**EXCERPT PROVIDED:**
---*---

Databricks

Kaniz · ‎04-06-2022

This question is posted on behalf of @Abhijit Rai .

On one of the POC, we are trying to connect to Heroku Kafka from the Databricks Workspace.

On the Heroku Kafka, the configuration details for connection are given in the form of 4 variables as below:

-------Connection Variables————

KAFKA_CLIENT_CERT (in .pem format)

KAFKA_CLIENT_CERT_KEY (in .pem format)

KAFKA_TRUSTED_CERT (in .pem format)

KAFKA_URL (kafka+ssl:// <<broker1:port>>, kafka+ssl:// <<broker2:port>>..........)

-------Connection Variables—————

On the Databricks side, we are trying to connect using the below scala code:-

import org.apache.spark.sql.functions.{get_json_object, json_tuple}
 
 
var streamingInputDF = 
 spark.readStream
  .format("kafka")
  .option("kafka.bootstrap.servers", "kafka+ssl://host1:port1,kafka+ssl://host2:port2")
  .option("kafka.security.protocol","ssl")
  .option("kafka.ssl.truststore.location", "<<truststore.jks location on dbfs>>")
  .option("kafka.ssl.truststore.password", "<<password>>")
  .option("kafka.ssl.keystore.location", "<<keystore.jks location on dbfs>>")
  .option("kafka.ssl.keystore.password", "<<password>>")
  .option("subscribe", "<<topic_name>>")   
  .option("startingOffsets", "latest") 
  .option("minPartitions", "10") 
  .option("failOnDataLoss", "true")
  .load()
 
 
display(streamingInputDF)

--Code—

Error that I am getting is given below:

kafkashaded.org.apache.kafka.common.KafkaException: Failed to construct kafka consumer
at kafkashaded.org.apache.kafka.clients.consumer.KafkaConsumer.<init>(KafkaConsumer.java:823)
at kafkashaded.org.apache.kafka.clients.consumer.KafkaConsumer.<init>(KafkaConsumer.java:632)

---*---

**WHAT THE TASK REQUIRES:**
In one or two sentences, explain what the Scala code in the Heroku Kafka post is being used to try to do, and give the message that follows "KafkaException:" in the error.

**DATASET CONTENT:**
---*---

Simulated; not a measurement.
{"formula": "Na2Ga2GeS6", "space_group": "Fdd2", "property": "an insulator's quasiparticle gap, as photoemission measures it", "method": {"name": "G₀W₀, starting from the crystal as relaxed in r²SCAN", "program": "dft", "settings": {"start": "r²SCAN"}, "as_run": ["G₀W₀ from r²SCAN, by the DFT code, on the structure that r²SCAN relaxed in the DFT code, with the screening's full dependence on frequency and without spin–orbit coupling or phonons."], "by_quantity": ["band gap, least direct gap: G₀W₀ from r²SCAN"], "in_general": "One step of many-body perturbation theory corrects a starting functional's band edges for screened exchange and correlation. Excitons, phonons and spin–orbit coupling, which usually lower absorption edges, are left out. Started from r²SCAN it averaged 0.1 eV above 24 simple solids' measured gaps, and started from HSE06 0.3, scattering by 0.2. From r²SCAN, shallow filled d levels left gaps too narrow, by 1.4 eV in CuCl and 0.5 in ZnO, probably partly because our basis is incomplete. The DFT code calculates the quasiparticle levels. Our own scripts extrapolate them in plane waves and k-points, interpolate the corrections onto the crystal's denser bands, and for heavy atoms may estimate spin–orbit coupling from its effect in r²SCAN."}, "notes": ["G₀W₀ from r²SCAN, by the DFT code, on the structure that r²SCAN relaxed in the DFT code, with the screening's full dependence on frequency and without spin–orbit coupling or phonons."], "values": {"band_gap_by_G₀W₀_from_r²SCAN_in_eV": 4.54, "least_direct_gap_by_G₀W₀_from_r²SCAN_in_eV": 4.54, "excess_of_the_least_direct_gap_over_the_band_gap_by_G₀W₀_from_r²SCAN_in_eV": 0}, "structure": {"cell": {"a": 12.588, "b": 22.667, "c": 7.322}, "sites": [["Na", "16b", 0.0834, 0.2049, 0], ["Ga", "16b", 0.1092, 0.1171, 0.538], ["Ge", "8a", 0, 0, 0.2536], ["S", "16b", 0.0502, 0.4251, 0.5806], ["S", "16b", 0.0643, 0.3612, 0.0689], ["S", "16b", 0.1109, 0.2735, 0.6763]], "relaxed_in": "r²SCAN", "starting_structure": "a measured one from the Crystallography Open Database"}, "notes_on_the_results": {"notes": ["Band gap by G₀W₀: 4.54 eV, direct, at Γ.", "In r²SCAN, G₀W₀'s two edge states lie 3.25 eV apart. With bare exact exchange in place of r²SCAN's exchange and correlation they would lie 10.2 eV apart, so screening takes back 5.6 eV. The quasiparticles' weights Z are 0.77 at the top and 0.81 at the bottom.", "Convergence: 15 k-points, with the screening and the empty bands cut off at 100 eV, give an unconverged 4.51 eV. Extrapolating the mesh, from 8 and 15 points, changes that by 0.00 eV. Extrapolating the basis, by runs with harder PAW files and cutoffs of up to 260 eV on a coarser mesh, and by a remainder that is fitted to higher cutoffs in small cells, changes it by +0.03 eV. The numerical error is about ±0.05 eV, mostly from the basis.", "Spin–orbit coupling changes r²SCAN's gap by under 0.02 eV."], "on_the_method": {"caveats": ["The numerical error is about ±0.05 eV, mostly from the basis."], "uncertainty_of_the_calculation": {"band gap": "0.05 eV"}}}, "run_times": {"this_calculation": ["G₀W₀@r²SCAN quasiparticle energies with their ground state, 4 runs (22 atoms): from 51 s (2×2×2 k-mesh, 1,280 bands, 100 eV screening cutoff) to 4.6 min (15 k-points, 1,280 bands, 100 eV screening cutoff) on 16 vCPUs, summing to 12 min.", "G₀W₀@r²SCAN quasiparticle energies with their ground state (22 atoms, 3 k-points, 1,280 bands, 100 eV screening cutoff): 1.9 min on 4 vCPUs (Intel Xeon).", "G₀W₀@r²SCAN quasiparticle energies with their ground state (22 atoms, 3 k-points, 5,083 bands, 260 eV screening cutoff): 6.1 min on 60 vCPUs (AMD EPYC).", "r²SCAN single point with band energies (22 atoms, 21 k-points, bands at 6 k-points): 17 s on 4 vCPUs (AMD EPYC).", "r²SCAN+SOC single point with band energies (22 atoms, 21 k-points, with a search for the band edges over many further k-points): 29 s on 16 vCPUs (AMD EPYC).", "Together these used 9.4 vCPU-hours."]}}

---*---

**TASK RESPONSE:**
The code is being used to try to connect to Heroku Kafka from the Databricks Workspace, as part of a POC. The message in the error is "Failed to construct kafka consumer".